Using these double long runs in this manner, especially approaching the Sunday run this way should give the runner confidence in their ability to run the marathon’s 26.2 mile distance. It can also be a huge learning experience to feel the legs achy and tired prior to Sunday’s run and still being able to finish the distance or duration.
As mentioned, this structure also allows recovery to occur faster and decreases the risk of injury when compared to the single long run days.
Expanding this concept (even to triathlon).
This idea can be taken one step further for the more advanced runner. An example that I can share is my approach to our (Nikki and my) run programs leading up to Ironman Wisconsin September.
Knowing that putting in a long run didn’t fit the schedule or our ability to maintain regular workouts in the other sports, we built up to a “broken marathon”. This was different for the two of us as we were different in our running needs.
My program built to this series: 12.6 am run / 6.8 pm run (included some tempo) / 6.4 am run. That got me to 25.8 miles with a little tempo built into it within a 30 hour period.
Nikki’s program built to this series: day 1: 10miles, day 2: 10miles, day 3: 6miles. That got her to 26 miles within a 48ish hour time period as the day one run was an evening run and the day 3 run was a morning run.

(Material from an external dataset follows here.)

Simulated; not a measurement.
{"material": "amorphous Ba₀.₆Y₀.₄O₁.₂ on SiGe₃", "family": "amorphous insulators on silicon, germanium and other cubic channels", "design": {"channel": "SiGe3", "host": "Ba", "guest": "Y", "share": 0.4, "nitrogen": 0}, "what": "one periodic stack of amorphous Ba₀.₆Y₀.₄O₁.₂ and SiGe₃(001), with two interfaces", "formula": "Ba30Y20Ge64O76Si24", "method": "A stack is periodic, with two abrupt interfaces on SiGe₃(001), and has no native oxide, interlayer, hydrogen or fixed charge. The insulator has just enough extra anions to take the electrons of the faces' cut bonds. The channel is an unstrained, ordered cell of eight atoms, and not a random alloy. The insulator was melted and quenched between the faces by the learned potential PET-MAD, with every mass set to 25 u, under restraints that keep the channel whole, its back bonds free of anions, the anions apart and the film unpolarised. Then r²SCAN relaxed it for up to about eight steps at one k-point, with the channel's inner planes held, and lined up the two sides by the potentials at their atoms. The insulator's edges are medians over 6 cells of the glass alone, which PET-MAD quenched and r²SCAN relaxed. They are from PBE0 with 1/ε∞ of exact exchange, in one snapshot of PET-MAD's zero-point and 300 K vibrations. The channel's edges are HSE06's at r²SCAN's lattice, with the valence edge raised as spin–orbit coupling raises r²SCAN's. The code is our DFT code, but for the channel's lattice and spin–orbit shift and the glass's ε∞, which are VASP's.", "check_against_measurements": {"summary": "This method failed its check, against internal photoemission from one group on 12 channels and photoemission from seven groups on silicon. Between channels, a change in the insulator's conduction edge over the channel's valence edge was 0.68 eV off (root mean square), where 0.5 was allowed and predicting no change gives 0.70. A change of insulator was 0.69 eV off for electrons, against 0.64, and 0.87 for holes, against 0.92. Without silica, both were about twice as far off as predicting no change. Against internal photoemission, the conduction edges of insulators other than silica lay 0.5 eV too low on silicon, on average, and 0.5 eV too high on germanium. Barriers for holes were 0.7 eV too high on average, and Al₂O₃'s and HfO₂'s on silicon 0.9 to 2.3 eV too high. Nine of the alloy channels weren't compared, SiGe among them. The channel's gap, which the barrier for electrons subtracts, is unchecked, as are the density, the permittivity and the bonds.", "properties": {}}, "caveats": ["The potential feels no long-range field, and it sets where the ions near the interface end up, and so the interface's dipole. Melting eight pairs again in r²SCAN moved their mean barriers by up to 0.7 eV, and the standard errors leave that out.", "A stack has a gap if r²SCAN gives it over 0.3 eV at its one k-point. The others are averaged in, and the mean is unsound if they are the majority.", "By our own rule, a cell is partly crystallised if its cations' strongest Bragg peak is over half a perfect crystal's. Glassy ones have 0.15 to 0.4 of it,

Keep in mind that this isn’t a prescription to copy, just an example as to how the idea of stacking runs in a 24/36/48 hour time period could be done. This method was easy enough on my body that I was able to get in an hour recovery swim during the evening of the second day.
(As a sidenote, the longest run I did in the Ironman build was 15 miles.)
Final Thoughts on Approaching your Marathon Training Program’s Long Run.
The long run is an important piece to any marathon program, but don’t be fooled into the dogma that the long run has to follow the staircase to 20 miles. It might just be the worst thing you could do for your training, because training and racing become difficult if not impossible when you are nursing an injury.
Try a double long weekend… you just might see your running improve like I did.
* This deserves another post that I hope to get to soon, but for now you can read Daniels’ Running Formula or search google for “VDot running”.